An object of embodiments of the present invention is at least providing an array substrate, a manufacturing method of the array substrate, and a display device. The array substrate has a novel structure, and meets the requirement of diverse structures of array substrates in the market.
To achieve the above object, in an aspect of embodiments of the present invention, an array substrate is provided, the array substrate being divided into a plurality of pixel units, each of which is provided with a thin film transistor therein, the thin film transistor including an active layer, and a passivation layer, a source and a drain arranged on the active layer, wherein the passivation layer is formed with a source via hole penetrating through the passivation layer, a drain via hole penetrating through the passivation layer, and a data line slot communicated with the source via hole; the source is arranged in the source via hole to be connected with the active layer; the drain is arranged in the drain via hole to be connected with the active layer; and a data line is arranged in the data line slot to be electrically connected with the source arranged in the source via hole communicated with the data line slot.
Upper surfaces of the source, the drain and the data line slot may be flush with an upper surface of the passivation layer.
The source may include a source anti-diffusion metal layer and a source core material, the source anti-diffusion metal layer being located between an outer surface of the source via hole and the source core material;
the drain includes a drain anti-diffusion metal layer and a drain core material, the drain anti-diffusion metal layer being located between an outer surface of the drain via hole and the drain core material; and
the data line includes a data line anti-diffusion metal layer and a data line core material, the data line anti-diffusion metal layer being located between an outer surface of the data line slot and the data line core material.
The source core material, the drain core material and the data line core material may be all made of copper; and the source anti-diffusion metal layer, the drain anti-diffusion metal layer and the data line anti-diffusion metal layer may be all made of molybdenum or molybdenum alloy.
The array substrate may further include a pixel electrode arranged in each of the pixel units, the pixel electrode being formed on the passivation layer and electrically connected with the drain.
The array substrate may further include a plurality of source protectors and a plurality of data line upper protectors, wherein each source corresponds to one source protector, and each data line corresponds to one data line upper protector; the source protector and the data line upper protector are arranged in a same layer as the pixel electrode; and the source protector and the data line upper protector are made of a same material as the pixel electrode.
The active layer may be made of an oxide.
The array substrate may further include a gate, a gate line and a gate insulating layer, the gate insulating layer being arranged between a layer where the gate is located and the active layer, and located below the active layer; and the array substrate further includes a plurality of data line lower protectors, which are arranged in a same layer as the active layer, each data line corresponding to one data line lower protector, and the data line lower protector being located under the corresponding data line.

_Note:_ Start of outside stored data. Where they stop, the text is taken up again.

| Formula | Method | Remark | Result |
|---|---|---|---|
| P6/mmm ThIr5(0001) contact to Fm-3m Li3Sb(111) | r2SCAN+rVV10 with HSE06 band edges | this method failed a lab check: a barrier's change between two metals on one substrate | electron barrier 0.723 eV; hole barrier 0.305 eV |
| Pm-3m ZrRu(110) contact to F-43m ZnS(110) | r2SCAN+rVV10 with HSE06 band edges | this method failed a lab check: a barrier's change between two metals on one substrate | electron barrier 0.545 eV; hole barrier 2.86 eV |
| Ir(001) on Zr-ended CaZrO3(010) (orthorhombic perovskite structure) | r2SCAN+rVV10 with HSE06 band edges | - | electron barrier 2.79 eV |
| Fm-3m Pt(111) contact to P2/c InTaO4(110) | r2SCAN+rVV10 with HSE06 band edges | this method failed a lab check: a barrier's change between two metals on one substrate | electron barrier 2.45 eV; hole barrier 2.91 eV |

In another aspect of embodiments of the present invention, a manufacturing method of an array substrate is provided, the manufacturing method including:
forming, on a base substrate, a pattern including an active layer, the base substrate being divided into a plurality of areas for forming a plurality of pixel units, the active layer being formed in each pixel unit;
forming a passivation layer over the pattern including the active layer;
forming an source via hole, a drain via hole and a data line slot in the passivation layer, the source via hole and the drain via hole both penetrating through the passivation layer, the source via hole and the drain via hole being located above the active layer to expose part of an upper surface of the active layer, and the data line slot being communicated with the corresponding source via hole; and
forming a pattern of a source, a drain and a data line, the source being located in the source via hole, the drain being located in the drain via hole, and the data line being located in the data line slot and electrically communicated with the corresponding source.

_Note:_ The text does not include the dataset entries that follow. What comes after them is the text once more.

First-principles data

Within MACE-MPA-0+D3(BJ) (machine-learned potential), In8Te2Se5S [Pm] is found to have an enthalpy of formation of -0.45 eV/atom.
Within PBE, LiAu7O4 [C2/m] is found to have an enthalpy of formation of -0.20 eV/atom.
orthorhombic TiTaO4 [No. 31] was studied in LDA (remark: doubtful: it includes the strain energy of another functional's geometry), where its enthalpy of formation equals -3.20 eV/atom.
Within PET-OMAD-S (machine-learned potential), tetragonal Zr4CBi4 [No. 139] is found to have an enthalpy of formation of 0.22 eV/atom.
hexagonal ReMoSe4 [No. 187] was studied in SevenNet-l3i5 (machine-learned potential) (remark: doubtful: it includes the strain energy of another functional's geometry), where its enthalpy of formation equals -0.36 eV/atom.
Within PET-OMat-S (machine-learned potential), trigonal Sn3CGe2 [No. 156] is found to have an enthalpy of formation of 0.48 eV/atom.
Within PBEsol, cubic TiAl3N4 [No. 221] (remark: doubtful: it includes the strain energy of another functional's geometry) is found to have an enthalpy of formation of -1.61 eV/atom.
ScTiH4 [R-3m] was studied in PET-MAD-S 1.6 (machine-learned potential), where its enthalpy of formation equals -0.60 eV/atom.
Within LAK, Li4YVO6 [C2] (remark: doubtful: it includes the strain energy of another functional's geometry) is found to have an enthalpy of formation of -2.68 eV/atom.
Within PET-OMat-S (machine-learned potential), trigonal YAlN2 [No. 164] is found to have an enthalpy of formation of -1.27 eV/atom.
orthorhombic InGaPAs [No. 25] was studied in PBEsol+D3(BJ) (remark: doubtful: it includes the strain energy of another functional's geometry), where its enthalpy of formation equals -0.20 eV/atom.
rhombohedral Co3Au3Sn2 [No. 160] was studied in optB88-vdW (remark: doubtful: it includes the strain energy of another functional's geometry), where its enthalpy of formation equals 0.31 eV/atom.
tetragonal CaPbSn2O6 [No. 123] was studied in PBE, where its enthalpy of formation equals -1.71 eV/atom.
monoclinic SrCaCd4As4 [No. 12] was studied in r2SCAN, where its enthalpy of formation equals -0.77 eV/atom.
rhombohedral Sc2CN [No. 166] was studied in LDA, where its enthalpy of formation equals -1.42 eV/atom.
Within PET-MAD-S 1.6 (machine-learned potential), monoclinic GeSi2N4 [No. 6] is found to have an enthalpy of formation of -0.93 eV/atom.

The step of forming a pattern of a source, a drain and a data line may include:
forming a metal layer such that a part of the metal layer is located in the source via hole, the drain via hole and the data line slot; and
grinding the metal layer to remove a part of the metal layer located on an upper surface of the passivation layer while only retaining the part of the metal layer located in the source via hole, the drain via hole and the data line slot, such that the part of the metal layer located in the source via hole forms the source, the part of the metal layer located in the drain via hole forms the drain, and the part of the metal layer located in the data line slot forms the data line.

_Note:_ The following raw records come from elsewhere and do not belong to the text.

Computed values

InZn10Ba3 in Immm by r2SCAN => absorptive part of the interband relative permittivity at 3 eV 9.5, absorptive part of the interband relative permittivity at 5 eV 3.6
Zn6YBa2 in P6/mmm by r2SCAN => absorptive part of the interband relative permittivity at 0.5 eV 83, absorptive part of the interband relative permittivity at 0.75 eV 48, absorptive part of the interband relative permittivity at 1 eV 34, absorptive part of the interband relative permittivity at 1.25 eV 22, absorptive part of the interband relative permittivity at 1.5 eV 17, absorptive part of the interband relative permittivity at 2 eV 8.9
Ga2InLa8 in Immm by r2SCAN => absorptive part of the interband relative permittivity at 3 eV 10, absorptive part of the interband relative permittivity at 5 eV 5.3
PtRu2Nb in P4/mmm by r2SCAN => absorptive part of the interband relative permittivity at 3 eV 31, absorptive part of the interband relative permittivity at 5 eV 9.1
Ga5PdZr in P4/mmm by r2SCAN => absorptive part of the interband relative permittivity at 3 eV 18, absorptive part of the interband relative permittivity at 5 eV 8.9
CuMnSb2 in Amm2 by r2SCAN => absorptive part of the interband relative permittivity at 3 eV 15, absorptive part of the interband relative permittivity at 5 eV 7.6
Ca2GeN2 in P42/mbc by r2SCAN => absorptive part of the interband relative permittivity at 0.5 eV 21, absorptive part of the interband relative permittivity at 0.75 eV 7.1, absorptive part of the interband relative permittivity at 1 eV 2.2, absorptive part of the interband relative permittivity at 1.25 eV 0.96, absorptive part of the interband relative permittivity at 1.5 eV 0.81, absorptive part of the interband relative permittivity at 2 eV 1.8
CrKCl2F in P4/mmm by r²SCAN+U => absorptive part of the interband relative permittivity at 0.5 eV 0.00, absorptive part of the interband relative permittivity at 0.75 eV 0.00, absorptive part of the interband relative permittivity at 1 eV 0.00, absorptive part of the interband relative permittivity at 1.25 eV 0.05, absorptive part of the interband relative permittivity at 1.5 eV 0.49, absorptive part of the interband relative permittivity at 2 eV 1.8
BiLu2O2 in I4/mmm by r2SCAN => absorptive part of the interband relative permittivity at 3 eV 1.2, absorptive part of the interband relative permittivity at 5 eV 9.1
Al3ZnIr4 in Pmmm by r2SCAN => absorptive part of the interband relative permittivity at 3 eV 12, absorptive part of the interband relative permittivity at 5 eV 7.5
Ni6Dy3Si2 in Im-3m by r2SCAN => absorptive part of the interband relative permittivity at 3 eV 11, absorptive part of the interband relative permittivity at 5 eV 8.0
Pt2HfGe in Cmcm by r2SCAN => absorptive part of the interband relative permittivity at 3 eV 16, absorptive part of the interband relative permittivity at 5 eV 10
RhNiO4 in Cmmm by r²SCAN+U => absorptive part of the interband relative permittivity at 3 eV 4.4, absorptive part of the interband relative permittivity at 5 eV 6.7
InV2Ti2 in I4/mmm by r2SCAN => absorptive part of the interband relative permittivity at 3 eV 19, absorptive part of the interband relative permittivity at 5 eV 9.4
PtKF6 in R-3 by r2SCAN => absorptive part of the interband relative permittivity at 0.5 eV 0.35, absorptive part of the interband relative permittivity at 0.75 eV 0.00, absorptive part of the interband relative permittivity at 1 eV 0.00, absorptive part of the interband relative permittivity at 1.25 eV 0.00, absorptive part of the interband relative permittivity at 1.5 eV 0.00, absorptive part of the interband relative permittivity at 2 eV 0.89
Y3GeS2 in Immm by r2SCAN => absorptive part of the interband relative permittivity at 0.5 eV 8.9, absorptive part of the interband relative permittivity at 0.75 eV 4.8, absorptive part of the interband relative permittivity at 1 eV 3.2, absorptive part of the interband relative permittivity at 1.25 eV 3.4, absorptive part of the interband relative permittivity at 1.5 eV 3.9, absorptive part of the interband relative permittivity at 2 eV 7.1
IrTcZr2 in Fm-3m by r2SCAN => absorptive part of the interband relative permittivity at 0.5 eV 38, absorptive part of the interband relative permittivity at 0.75 eV 33, absorptive part of the interband relative permittivity at 1 eV 26, absorptive part of the interband relative permittivity at 1.25 eV 23, absorptive part of the interband relative permittivity at 1.5 eV 24, absorptive part of the interband relative permittivity at 2 eV 28
ScO in Pmmn by r2SCAN => absorptive part of the interband relative permittivity at 0.5 eV 1.9, absorptive part of the interband relative permittivity at 0.75 eV 5.5, absorptive part of the interband relative permittivity at 1 eV 8.8, absorptive part of the interband relative permittivity at 1.25 eV 11, absorptive part of the interband relative permittivity at 1.5 eV 11, absorptive part of the interband relative permittivity at 2 eV 4.6
Ba3Ge2Te6 in I4/mmm by r²SCAN+rVV10 => absorptive part of the interband relative permittivity at 3 eV 3.8, absorptive part of the interband relative permittivity at 5 eV 8.9
Ru5CrNb6 in Cmmm by r2SCAN => absorptive part of the interband relative permittivity at 3 eV 27, absorptive part of the interband relative permittivity at 5 eV 19
Rh2Ni2Ti3 in C2/m by r2SCAN => absorptive part of the interband relative permittivity at 0.5 eV 67, absorptive part of the interband relative permittivity at 0.75 eV 63, absorptive part of the interband relative permittivity at 1 eV 40, absorptive part of the interband relative permittivity at 1.25 eV 33, absorptive part of the interband relative permittivity at 1.5 eV 34, absorptive part of the interband relative permittivity at 2 eV 32
RuCrNb2 in P4/mmm by r2SCAN => absorptive part of the interband relative permittivity at 0.5 eV 68, absorptive part of the interband relative permittivity at 0.75 eV 54, absorptive part of the interband relative permittivity at 1 eV 44, absorptive part of the interband relative permittivity at 1.25 eV 43, absorptive part of the interband relative permittivity at 1.5 eV 45, absorptive part of the interband relative permittivity at 2 eV 36
Al5Ni in I4/mcm by r2SCAN => absorptive part of the interband relative permittivity at 0.5 eV 115, absorptive part of the interband relative permittivity at 0.75 eV 63, absorptive part of the interband relative permittivity at 1 eV 50, absorptive part of the interband relative permittivity at 1.25 eV 42, absorptive part of the interband relative permittivity at 1.5 eV 41, absorptive part of the interband relative permittivity at 2 eV 38
Pd2ScLaSi2 in P-3m1 by r2SCAN => absorptive part of the interband relative permittivity at 3 eV 12, absorptive part of the interband relative permittivity at 5 eV 9.4
In2Rh2Mg in P4/mbm by r2SCAN => absorptive part of the interband relative permittivity at 3 eV 11, absorptive part of the interband relative permittivity at 5 eV 7.9
PdGa2Sn in P21/m by r2SCAN => absorptive part of the interband relative permittivity at 3 eV 13, absorptive part of the interband relative permittivity at 5 eV 6.4
Zn5Pt4Ca2 in Fmmm by r2SCAN => absorptive part of the interband relative permittivity at 0.5 eV 72, absorptive part of the interband relative permittivity at 0.75 eV 42, absorptive part of the interband relative permittivity at 1 eV 39, absorptive part of the interband relative permittivity at 1.25 eV 35, absorptive part of the interband relative permittivity at 1.5 eV 27, absorptive part of the interband relative permittivity at 2 eV 13
Mg2LaGe in P4/mmm by r2SCAN => absorptive part of the interband relative permittivity at 0.5 eV 24, absorptive part of the interband relative permittivity at 0.75 eV 25, absorptive part of the interband relative permittivity at 1 eV 22, absorptive part of the interband relative permittivity at 1.25 eV 19, absorptive part of the interband relative permittivity at 1.5 eV 20, absorptive part of the interband relative permittivity at 2 eV 22
Hf4BiSbP2 in P-6m2 by r2SCAN => absorptive part of the interband relative permittivity at 0.5 eV 54, absorptive part of the interband relative permittivity at 0.75 eV 44, absorptive part of the interband relative permittivity at 1 eV 33, absorptive part of the interband relative permittivity at 1.25 eV 27, absorptive part of the interband relative permittivity at 1.5 eV 24, absorptive part of the interband relative permittivity at 2 eV 15
InZn5Sr2 in Cmcm by r2SCAN => absorptive part of the interband relative permittivity at 3 eV 9.5, absorptive part of the interband relative permittivity at 5 eV 3.6
AlCoV in Cmcm by r2SCAN => absorptive part of the interband relative permittivity at 3 eV 18, absorptive part of the interband relative permittivity at 5 eV 10
AlPd14Mg in P4/mmm by r2SCAN => absorptive part of the interband relative permittivity at 3 eV 10, absorptive part of the interband relative permittivity at 5 eV 5.3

Optionally, the source includes a source anti-diffusion metal layer and a source core material, the source anti-diffusion metal layer being located between an outer surface of the source via hole and the source core material;
the drain includes a drain anti-diffusion metal layer and a drain core material, the drain anti-diffusion metal layer being located between an outer surface of the drain via hole and the drain core material; and
the data line includes a data line anti-diffusion metal layer and a data line core material, the data line anti-diffusion metal layer being located between an outer surface of the data line slot and the data line core material;
the step of forming a metal layer includes:
forming an anti-diffusion metal layer; and
forming a core material metal layer, wherein
after the step of grinding the metal layer, a part of the anti-diffusion metal layer located in the source via hole forms the source anti-diffusion metal layer, and a part of the core material metal layer located in the source via hole forms the source core material; a part of the anti-diffusion metal layer located in the drain via hole forms the drain anti-diffusion metal layer, and a part of the core material metal layer located in the drain via hole forms the drain core material; and a part of the anti-diffusion metal layer located in the data line slot forms the data line anti-diffusion metal layer, and a part of the core material metal layer located in the data line slot forms the data line core material.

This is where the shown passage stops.